Verena Mühlethaler, Switzerland

It was important at the beginning to visit different Christian communities and cultural places in Antananarivo. The challenge of communicating in different languages did not interfere with the encounters, but it helped to deepen the seminar theme of "listening".

Heleen Joziasse, Netherlands

The intercultural seminar opened my eyes not only to the extreme poverty in Madagascar, but also to the enormous social commitment of Malagasy women theologians.

Tania Oldenhage, Switzerland

We European women were in Madagascar 'dépaysées', foreigners. We had to get involved in other conditions of life. It meant listening and looking anew, and at the same time reflecting anew on our own life reality and the theological thinking connected with it.

Verena Naegeli, Switzerland

Personally, I was delighted with the friendship and the experience of 'giving and receiving' that we had during this memorable week, on both a large and small scale.

Yvette Rabemila, Madagascar

There was much room for exchange during visits to church leaders and women's groups and when we were guests of colleagues at their places of work.

Fidèle Gandonou Houssou, Bénin

Listening to the reports of the participants, learning about the difficulties they have encountered in their professional careers, or understanding what struggles they still have to face as women until a leading position is opened up for them in their field: all this was a source of encouragement for me.

Lalaina Rajaonah, Madagascar

[1] This project has also been made possible by various sponsors in Switzerland, whose donations have been used primarily to finance the air travel of the African participants. On behalf of the network, we would like to thank all the sponsors for their support.

[2] To this end, the network could build on the expertise of Dr. Brigitte Rabarijaona. She is pastor and theologian of the Reformed Church of Madagascar and has been one of the coordinators of the network since its beginnings. Not only that, during the seminar she translated in a virtuoso manner for many hours from French into Malagasy, from English into French - and vice versa. Above all, she has been gaining experience in translating the Bible into local African languages for several years now by advising translation teams in various African countries on behalf of the United Bible Societies. The "Theology in Dialect", with which African theologians are concerned, would be unthinkable without this translation service.

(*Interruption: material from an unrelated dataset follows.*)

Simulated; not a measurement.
{"formula": "CaAl2Si2O8", "space_group": "P-1", "property": "point defect", "of": {"defect": "F on O's site", "site": ["O", "2i", 0.0066, 0.0651, 0.331]}, "method": {"name": "HSE06 supercell at one k-point, with the atoms held where r²SCAN left them after a search in PBEsol, and corrected for its size", "program": "VASP 6.6.1, with our DFT code for the band gap and the permittivities, and pydefect 0.10.1 for the correction"}, "notes": ["Charges from +1 to −1 were calculated, in a supercell of 104 atoms whose images lie 11.4 Å apart. There, at one mean-value k-point, away from Γ, VASP relaxed 14 defect structures with PBEsol, and then, with r²SCAN, the best at each charge that the defect held. A relaxation stops, often at its first step in the second functional, once it is predicted to gain under 4 meV more in the first or 8 meV in the second, and that gain is counted. One that runs out of steps may have up to 50 meV left. The size correction (after Kumagai and Oba) uses a static permittivity of 5.5 to 10.2 by axis. Of three sites it is on the one that is lowest at a charge of +1, by 0.04 and 0.12 eV in PBEsol. Its other charges were started only there, and on another site its levels may differ. Of the 16 sites that O has, only three were calculated.", "Only the nearest neighbours are listed, so longer bonds may be left out.", "The remaining notes are on the crystal's structure and ground state.", "The gap in r²SCAN is typically 20 to 30% too narrow, by our tests."], "caution": "Some of these results are doubtful; see the notes after them.", "structure": {"cell": {"a": 8.149, "b": 8.765, "c": 9.474, "alpha": 89.68, "beta": 82.3, "gamma": 84.89}, "sites": [["Ca", "2i", 0.1892, 0.0816, 0.0767], ["Ca", "2i", 0.2677, 0.4224, 0.5], ["Al", "2i", 0.0238, 0.7778, 0.555], ["Al", "2i", 0.1114, 0.7278, 0.0475], ["Al", "2i", 0.3802, 0.4324, 0.8101], ["Al", "2i", 0.4997, 0.0598, 0.3112], ["Si", "2i", 0.0016, 0.4458, 0.2061], ["Si", "2i", 0.1064, 0.07, 0.706], ["Si", "2i", 0.4044, 0.7607, 0.4459], ["Si", "2i", 0.4762, 0.7462, 0.9544], ["O", "2i", 0.0066, 0.0651, 0.331], ["O", "2i", 0.0088, 0.7002, 0.8982], ["O", "2i", 0.026, 0.12, 0.8703], ["O", "2i", 0.0664, 0.3778, 0.3531], ["O", "2i", 0.089, 0.2071, 0.5901], ["O", "2i", 0.1337, 0.5592, 0.1377], ["O", "2i", 0.1828, 0.4658, 0.7539], ["O", "2i", 0.2282, 0.6983, 0.5108], ["O", "2i", 0.2924, 0.8255, 0.0217], ["O", "2i", 0.295, 0.0102, 0.7122], ["O", "2i", 0.3725, 0.9148, 0.3596], ["O", "2i", 0.3955, 0.2802, 0.9289], ["O", "2i", 0.4329, 0.1314, 0.1536], ["O", "2i", 0.4455, 0.5958, 0.8723], ["O", "2i", 0.4748, 0.2154, 0.4325], ["O", "2i", 0.4974, 0.3887, 0.6414]], "relaxed_in": "r²SCAN", "starting_structure": "a calculated one from the Materials Project"}, "values": {"host_band_gap_eV": 6.72, "stable_charges": [1, -1], "transition_levels": [{"charges": "+1/-1", "above_valence_band_eV": 4.79, "below_conduction_band_eV": 1.93}]}, "ground_state": {"method": "r²SCAN", "program": "our DFT code", "energy_above_hull_meV_per_atom": 4, "magnetic_order": "none"}, "notes_on_the_results": {"notes": ["VASP then ran HSE06 on three of the defect's structures and on the perfect cell, with the atoms held. Those are the states that were stable in r²SCAN or might become so, and the hybrid hasn't tested any other charge. The valence-band top is the perfect cell's highest level, moved by r²SCAN's step from its k-point to the true top, and the gap of 6.7 eV is HSE06's by our DFT code.", "As the Fermi level rises through the gap, the defect's charge goes from +1 to −1. (+1/−1) lies 4.79 eV above the valence-band top and 1.93 eV below the conduction-band bottom. It takes more than one electron at once (negative U), and there the charge 0 lies 0.88 eV higher.", "Counting from the valence-band top, the study from r²SCAN's energies, in the same gap, has (+1/−1) at 4.74 eV.", "At a charge of +1, it has 1 Si at 1.74 Å and 1 Al at 1.80 Å, where O had 1 Si at 1.63 Å and 1 Al at 1.73 Å, and one Ca atom has moved 0.7 Å away from the defect's site. At a charge of −1, it has 1 Al at 1.83 Å and 1 Ca at 2.31 Å, where O had 1 Si at 1.63 Å and 1 Al at 1.73 Å (of which 1 Si is now 2.95 Å away), and lies 1.6 Å off the site, and one Ca atom has moved 0.8 Å off its site.", "HSE06 often makes so wide a gap too narrow, by a few tenths of an eV or, in the widest, by over 2 eV, so levels may lie further from one edge or both than is given, and one just inside the true gap may be missed.", "Another form of this crystal is 4 meV per atom lower, so this one may be unstable to a distortion that this supercell can't hold."], "on_the_method": {"known_error": "Twenty donors' levels were 0.13 eV from measured ones on average, but the eight deeper than 0.1 eV were 0.3 off and the worst 1.2."}}, "run_times": {"this_property": ["Our DFT code, r²SCAN single point (52 atoms, 16 k-points): 9 s on 16 vCPUs (AMD EPYC).", "Our DFT code, HSE06 single point (52 atoms, 12 k-points): 2.5 min on 32 vCPUs (AMD EPYC).", "Our DFT code, r²SCAN single point with band energies (52 atoms, 36 k-points, bands at 4 k-points): 17 s on 16 vCPUs (AMD EPYC).", "Our DFT code, r²SCAN DFPT Γ-point phonons, permittivity and Born charges with their ground state (52 atoms, 16 k-points, further k-points of its own for the field's response): 9 s on one H100 GPU.", "pydefect, finite-size charge corrections, 15 runs: 2 to 4 s each on 4 vCPUs (AMD EPYC), summing to 35 s.", "Its runs, timed or not, include those on the perfect crystal, and the semilocal search for the defect's structures."]}}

[3] In order to continue the discussion and the listening to each other, we are planning a new dialogue format: Via Internet we want to ask each other precise questions about our respective life context and about our theology. Two women theologians are in conversation with each other, then the dialogue stick is passed on (or: then two others take up the conversation). The dialogues will be published on our website:

[4] The following media reported on the intercultural seminar as well as on a public event of the network on the topic: "Women, Theology and Feminism in Africa and Europe", in cooperation with the Reformed Church of Madagascar (FYMCA): Radio Fahazavana; Radio MBS (Malagasy Broadcasting System); Radio Nationale Malagasy; Télévision Malagasy; Télévision MBS; Journal Marturia Vavolombelona; Journal Gazetiko. In Switzerland an article was published by Dr. Ina Praetorius, member of Tsena Malalaka, in the theological-feminist journal FAMA (2019/4).